▶ **Exercise instructions**
The lines to copy are those in the listing that hold the word "cell".

▶ **Records for the exercise**
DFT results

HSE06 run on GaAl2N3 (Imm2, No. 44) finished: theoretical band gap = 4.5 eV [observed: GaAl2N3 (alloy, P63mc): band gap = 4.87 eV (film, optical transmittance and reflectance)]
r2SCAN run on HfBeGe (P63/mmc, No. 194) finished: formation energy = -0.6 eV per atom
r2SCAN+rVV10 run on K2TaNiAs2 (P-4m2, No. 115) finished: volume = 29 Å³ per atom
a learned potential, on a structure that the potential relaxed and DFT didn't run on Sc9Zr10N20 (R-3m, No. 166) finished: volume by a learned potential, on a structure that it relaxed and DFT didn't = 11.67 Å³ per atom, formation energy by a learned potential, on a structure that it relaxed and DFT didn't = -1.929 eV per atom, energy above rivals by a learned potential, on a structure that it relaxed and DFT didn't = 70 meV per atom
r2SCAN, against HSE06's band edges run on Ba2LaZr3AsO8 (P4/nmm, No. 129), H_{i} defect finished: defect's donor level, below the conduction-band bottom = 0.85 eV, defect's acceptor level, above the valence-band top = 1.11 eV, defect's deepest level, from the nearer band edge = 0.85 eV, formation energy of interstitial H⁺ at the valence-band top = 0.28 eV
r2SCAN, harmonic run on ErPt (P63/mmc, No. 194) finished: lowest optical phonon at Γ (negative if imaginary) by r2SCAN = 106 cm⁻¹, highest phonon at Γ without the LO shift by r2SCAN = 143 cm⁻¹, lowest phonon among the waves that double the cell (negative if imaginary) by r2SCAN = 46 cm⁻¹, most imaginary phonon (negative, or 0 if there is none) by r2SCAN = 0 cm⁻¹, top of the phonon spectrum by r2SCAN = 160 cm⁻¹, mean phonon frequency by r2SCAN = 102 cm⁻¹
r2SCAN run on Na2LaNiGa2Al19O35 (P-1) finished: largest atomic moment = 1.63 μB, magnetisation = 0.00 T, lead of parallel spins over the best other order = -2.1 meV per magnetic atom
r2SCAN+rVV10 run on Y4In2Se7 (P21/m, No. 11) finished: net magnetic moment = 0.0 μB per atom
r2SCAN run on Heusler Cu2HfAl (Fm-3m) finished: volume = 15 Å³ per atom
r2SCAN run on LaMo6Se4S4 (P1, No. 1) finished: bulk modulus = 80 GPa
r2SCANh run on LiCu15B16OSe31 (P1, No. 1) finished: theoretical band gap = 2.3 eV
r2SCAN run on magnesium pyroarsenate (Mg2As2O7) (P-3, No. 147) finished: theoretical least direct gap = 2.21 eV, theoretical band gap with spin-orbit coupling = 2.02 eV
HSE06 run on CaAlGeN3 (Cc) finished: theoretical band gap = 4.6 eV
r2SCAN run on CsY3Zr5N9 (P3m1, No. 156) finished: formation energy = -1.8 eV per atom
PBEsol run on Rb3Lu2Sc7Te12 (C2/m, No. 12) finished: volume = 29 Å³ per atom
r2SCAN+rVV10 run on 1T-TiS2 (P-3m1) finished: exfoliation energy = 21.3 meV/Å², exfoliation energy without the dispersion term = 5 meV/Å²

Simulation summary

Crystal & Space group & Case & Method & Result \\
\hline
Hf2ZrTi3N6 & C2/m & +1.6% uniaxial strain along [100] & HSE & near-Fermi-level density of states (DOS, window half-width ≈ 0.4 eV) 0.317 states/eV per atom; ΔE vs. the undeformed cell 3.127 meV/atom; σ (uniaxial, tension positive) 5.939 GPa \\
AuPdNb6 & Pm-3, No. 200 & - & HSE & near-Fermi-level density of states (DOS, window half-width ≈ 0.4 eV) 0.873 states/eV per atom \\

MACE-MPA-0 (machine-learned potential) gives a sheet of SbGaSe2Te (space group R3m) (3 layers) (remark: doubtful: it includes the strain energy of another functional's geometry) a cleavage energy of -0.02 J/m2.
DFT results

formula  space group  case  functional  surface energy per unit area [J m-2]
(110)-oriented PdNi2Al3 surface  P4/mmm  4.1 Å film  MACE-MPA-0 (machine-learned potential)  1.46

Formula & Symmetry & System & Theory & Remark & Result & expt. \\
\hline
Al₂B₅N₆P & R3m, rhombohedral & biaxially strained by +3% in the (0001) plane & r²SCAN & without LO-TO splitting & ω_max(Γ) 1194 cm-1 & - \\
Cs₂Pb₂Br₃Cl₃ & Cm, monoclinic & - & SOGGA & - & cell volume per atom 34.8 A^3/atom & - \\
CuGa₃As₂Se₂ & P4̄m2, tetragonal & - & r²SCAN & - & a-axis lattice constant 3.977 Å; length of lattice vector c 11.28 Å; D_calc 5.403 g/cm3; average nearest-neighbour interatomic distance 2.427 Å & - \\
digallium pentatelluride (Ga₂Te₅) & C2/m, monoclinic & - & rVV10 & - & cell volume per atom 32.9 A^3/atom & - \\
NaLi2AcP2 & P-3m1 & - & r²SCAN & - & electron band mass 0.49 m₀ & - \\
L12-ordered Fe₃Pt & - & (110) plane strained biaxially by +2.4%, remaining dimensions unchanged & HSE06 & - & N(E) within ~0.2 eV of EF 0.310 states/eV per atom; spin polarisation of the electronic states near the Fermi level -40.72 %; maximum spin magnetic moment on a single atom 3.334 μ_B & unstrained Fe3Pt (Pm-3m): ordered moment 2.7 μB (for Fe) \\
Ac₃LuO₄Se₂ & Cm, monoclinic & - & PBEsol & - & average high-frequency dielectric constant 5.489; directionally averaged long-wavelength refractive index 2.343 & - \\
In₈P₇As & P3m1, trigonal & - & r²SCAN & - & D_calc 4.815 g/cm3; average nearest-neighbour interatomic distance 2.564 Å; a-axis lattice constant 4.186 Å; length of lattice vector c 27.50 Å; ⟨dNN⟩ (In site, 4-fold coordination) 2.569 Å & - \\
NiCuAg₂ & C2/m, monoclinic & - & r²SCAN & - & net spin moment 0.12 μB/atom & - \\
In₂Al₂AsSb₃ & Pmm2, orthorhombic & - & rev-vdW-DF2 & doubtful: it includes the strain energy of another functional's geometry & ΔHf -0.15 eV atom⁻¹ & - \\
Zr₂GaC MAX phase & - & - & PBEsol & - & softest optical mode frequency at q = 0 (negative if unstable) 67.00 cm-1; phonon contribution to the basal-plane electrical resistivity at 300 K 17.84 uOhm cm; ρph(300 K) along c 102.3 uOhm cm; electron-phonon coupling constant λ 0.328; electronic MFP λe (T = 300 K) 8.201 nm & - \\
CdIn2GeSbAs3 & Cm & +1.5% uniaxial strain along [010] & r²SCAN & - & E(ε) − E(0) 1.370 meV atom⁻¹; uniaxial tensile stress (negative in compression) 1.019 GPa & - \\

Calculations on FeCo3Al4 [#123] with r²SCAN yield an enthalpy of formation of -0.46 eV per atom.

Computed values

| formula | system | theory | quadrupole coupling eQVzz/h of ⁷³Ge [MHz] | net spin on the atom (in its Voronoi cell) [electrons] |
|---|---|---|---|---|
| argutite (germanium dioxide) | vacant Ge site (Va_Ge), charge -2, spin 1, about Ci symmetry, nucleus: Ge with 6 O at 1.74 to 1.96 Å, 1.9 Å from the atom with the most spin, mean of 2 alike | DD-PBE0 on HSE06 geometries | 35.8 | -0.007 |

▶ **Answer for this exercise**
r2SCAN, harmonic run on ErPt (P63/mmc, No. 194) finished: lowest optical phonon at Γ (negative if imaginary) by r2SCAN = 106 cm⁻¹, highest phonon at Γ without the LO shift by r2SCAN = 143 cm⁻¹, lowest phonon among the waves that double the cell (negative if imaginary) by r2SCAN = 46 cm⁻¹, most imaginary phonon (negative, or 0 if there is none) by r2SCAN = 0 cm⁻¹, top of the phonon spectrum by r2SCAN = 160 cm⁻¹, mean phonon frequency by r2SCAN = 102 cm⁻¹
Hf2ZrTi3N6 & C2/m & +1.6% uniaxial strain along [100] & HSE & near-Fermi-level density of states (DOS, window half-width ≈ 0.4 eV) 0.317 states/eV per atom; ΔE vs. the undeformed cell 3.127 meV/atom; σ (uniaxial, tension positive) 5.939 GPa \\
Cs₂Pb₂Br₃Cl₃ & Cm, monoclinic & - & SOGGA & - & cell volume per atom 34.8 A^3/atom & - \\
digallium pentatelluride (Ga₂Te₅) & C2/m, monoclinic & - & rVV10 & - & cell volume per atom 32.9 A^3/atom & - \\
| formula | system | theory | quadrupole coupling eQVzz/h of ⁷³Ge [MHz] | net spin on the atom (in its Voronoi cell) [electrons] |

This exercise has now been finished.